Thursday, July 30th, 2009

marykayimgWe must have a theme, a goal, a purpose in our lives. If you don’t know where you’re aiming, you don’t have a goal. My goal is to live my life in such a way that when I die, someone can say, she cared. – Mary Kay Ash

Being the daughter of a Mary Kay senior sales director meant quotes like this were commonly heard in my household. If I was struggling with why I needed to get work done, or the reason behind a task, my mother always reminded me that everything positive we do leads us towards our goals in our lives. She was great with those motivational messages. Not only that, but she always kept multiple goal lists next to her desk, and in turn, I always had them as well (like mother, like daughter). Each list was laid out with 10-15 small goals, and then one large goal at the bottom. This goal was something that would take a long time to accomplish (months, years, decades, depending on the list. I had goal lists for soccer, school and personal life. Each one had an ‘ultimate goal’ with lots of little ones above it that would help me get there. Even after I left home, the idea of ‘goal lists’ was ingrained in my brain. I usually had 3-4 at a time, sitting somewhere on my desk throughout college. After college, when I started working for other people, I began to use my lists less and less. My goals just didn’t stay in the forefront of my mind, because I didn’t fully feel like I controlled my job or future. After I got laid off earlier this year, I decided that I didn’t want to be in a place where my goals weren’t important.

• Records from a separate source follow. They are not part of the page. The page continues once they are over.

Computed values

Calculations on NiAlNa2O4 (space group P2/m, #10) (2 GPa) with PBEsol+DMFT (remark: not the ground state) yield a largest lasting moment of a d shell in the paramagnet of 0.965 μB, a largest instantaneous moment of a d shell of 1.372 μB and a mass enhancement of the quasiparticles of 3.620.
Calculations on AlGa2Ni4Lu (space group R-3m, #166) ((10-10)-plane biaxial strain: +0.5%) with PBEsol+DMFT yield a largest lasting moment of a d shell in the paramagnet of 0.054 μB, a largest instantaneous moment of a d shell of 0.970 μB and a mass enhancement of the quasiparticles of 1.184.
Calculations on GaRhCr (space group P3m1, #156) with PBEsol+DMFT yield a largest lasting moment of a d shell in the paramagnet of 3.803 μB and a largest instantaneous moment of a d shell of 3.983 μB.
Calculations on V5Se2S2 (space group C2/m, #12) with PBEsol+DMFT yield a largest lasting moment of a d shell in the paramagnet of 0.300 μB, a largest instantaneous moment of a d shell of 1.900 μB and a mass enhancement of the quasiparticles of 1.356.
Calculations on Ni2Se3 (space group R-3) (-0.5% biaxial strain in the (0001) plane) with PBEsol+DMFT yield a largest lasting moment of a d shell in the paramagnet of 0.142 μB, a largest instantaneous moment of a d shell of 1.088 μB and a mass enhancement of the quasiparticles of 1.241.
Calculations on La2Rh4FeAs3 (space group P-4m2) with PBEsol+DMFT yield a largest lasting moment of a d shell in the paramagnet of 2.562 μB and a largest instantaneous moment of a d shell of 2.771 μB.
Calculations on VBaS3 (space group Pm-3m, #221) (2 GPa) with PBEsol+DMFT yield a largest lasting moment of a d shell in the paramagnet of 0.431 μB, a largest instantaneous moment of a d shell of 1.845 μB and a mass enhancement of the quasiparticles of 1.361.
With PBEsol+DMFT, we obtain for Ga2PbNi2 (space group P63/mmc, #194) a largest lasting moment of a d shell in the paramagnet of 0.026 μB, a largest instantaneous moment of a d shell of 0.969 μB and a mass enhancement of the quasiparticles of 1.153.
Calculations on Al3Cr (space group I4/mmm, #139) ([001] axis strained uniaxially by -2%) with PBEsol+DMFT (remark: not the ground state) yield a largest lasting moment of a d shell in the paramagnet of 2.003 μB and a largest instantaneous moment of a d shell of 2.661 μB.
With PBEsol+DMFT, we obtain for Pd5Pt2Fe3 (space group P4/mmm, #123) a largest lasting moment of a d shell in the paramagnet of 2.862 μB and a largest instantaneous moment of a d shell of 3.009 μB.
Calculations on Pd2TeSe6 (space group P-31m) with PBEsol+DMFT yield a largest lasting moment of a d shell in the paramagnet of 0.066 μB, a largest instantaneous moment of a d shell of 0.931 μB and a mass enhancement of the quasiparticles of 1.042.
With PBEsol+DMFT, we obtain for CoTaSc2 (space group Imm2, #44) ((010)-plane biaxial strain: +1%) a largest lasting moment of a d shell in the paramagnet of 0.263 μB, a largest instantaneous moment of a d shell of 1.465 μB and a mass enhancement of the quasiparticles of 1.155.
Calculations on CuNi2Pd4Co (space group P4mm, #99) ((001)-plane biaxial strain: +1%) with PBEsol+DMFT yield a largest lasting moment of a d shell in the paramagnet of 1.868 μB and a largest instantaneous moment of a d shell of 1.993 μB.
With PBEsol+DMFT, we obtain for Mn2Co5Pt (space group P4mm) (+1% biaxial strain in the (110) plane) a largest lasting moment of a d shell in the paramagnet of 3.512 μB and a largest instantaneous moment of a d shell of 3.684 μB.
With PBEsol+DMFT, we obtain for FeF2 (space group I4/mmm, #139) a largest lasting moment of a d shell in the paramagnet of 3.930 μB and a largest instantaneous moment of a d shell of 3.939 μB.
With PBEsol+DMFT, we obtain for AlW4Ti5 (space group P4/mmm, #123) a largest lasting moment of a d shell in the paramagnet of 0.158 μB, a largest instantaneous moment of a d shell of 1.618 μB and a mass enhancement of the quasiparticles of 1.075.
With PBEsol+DMFT, we obtain for Co4Mn3Ge (space group P4/mmm, #123) a largest lasting moment of a d shell in the paramagnet of 3.432 μB and a largest instantaneous moment of a d shell of 3.618 μB.
With PBEsol+DMFT, we obtain for Al2Pd2FeMnTi2 (space group P-4m2, #115) a largest lasting moment of a d shell in the paramagnet of 0.735 μB, a largest instantaneous moment of a d shell of 1.859 μB and a mass enhancement of the quasiparticles of 1.728.
Calculations on NbB2 (space group P63/mmc, #194) (in the WB2 lattice) with PBEsol+DMFT yield a largest lasting moment of a d shell in the paramagnet of 0.000 μB, a largest instantaneous moment of a d shell of 1.676 μB and a mass enhancement of the quasiparticles of 1.051.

When I told my mom that I didn’t want to take another job working for someone else and wanted to start my own business, she was so excited for me. And of course, reminded me to make my goals list. It changes almost weekly, as I update and achieve goals, so as of today:

A few of my top goals are:

  1. Go to BlogWorld and New Media Expo 2009 with a sponsorship
  2. Have Wright Creativity making me a consistent income ? what I was making in the corporate world by December 2009
  3. Become #1 on the adage power 150 list by my 2 year blog anniversary (July 27, 2010)
  4. Make the OC Metro’s Hot 25 list for 2010
  5. Rescue a greyhound
  6. Purchase a home in Mission Viejo
  7. Get my book, Riding with Lucifer published and on the NYT best sellers list

And the ultimate goal that these are all leading to: Stop working completely by the time my oldest child is 8.

If you notice, as you go down the list, the goals get progressivly larger and more difficult. But, If I do each of the goals above them, then the ones down the list aren’t actually that big. it’s like a snowball effect…the more goals I achieve, the bigger the goals I will be able to achieve.

Do you keep a goals list?

Remember, your goals are your goals. While you may have similar ones as someone else, there is absolutely no way that you will achieve them in the same manner. We all have different processes and ways to get to where we want to go – make sure that you are doing it your way, and you’ll find it much easier.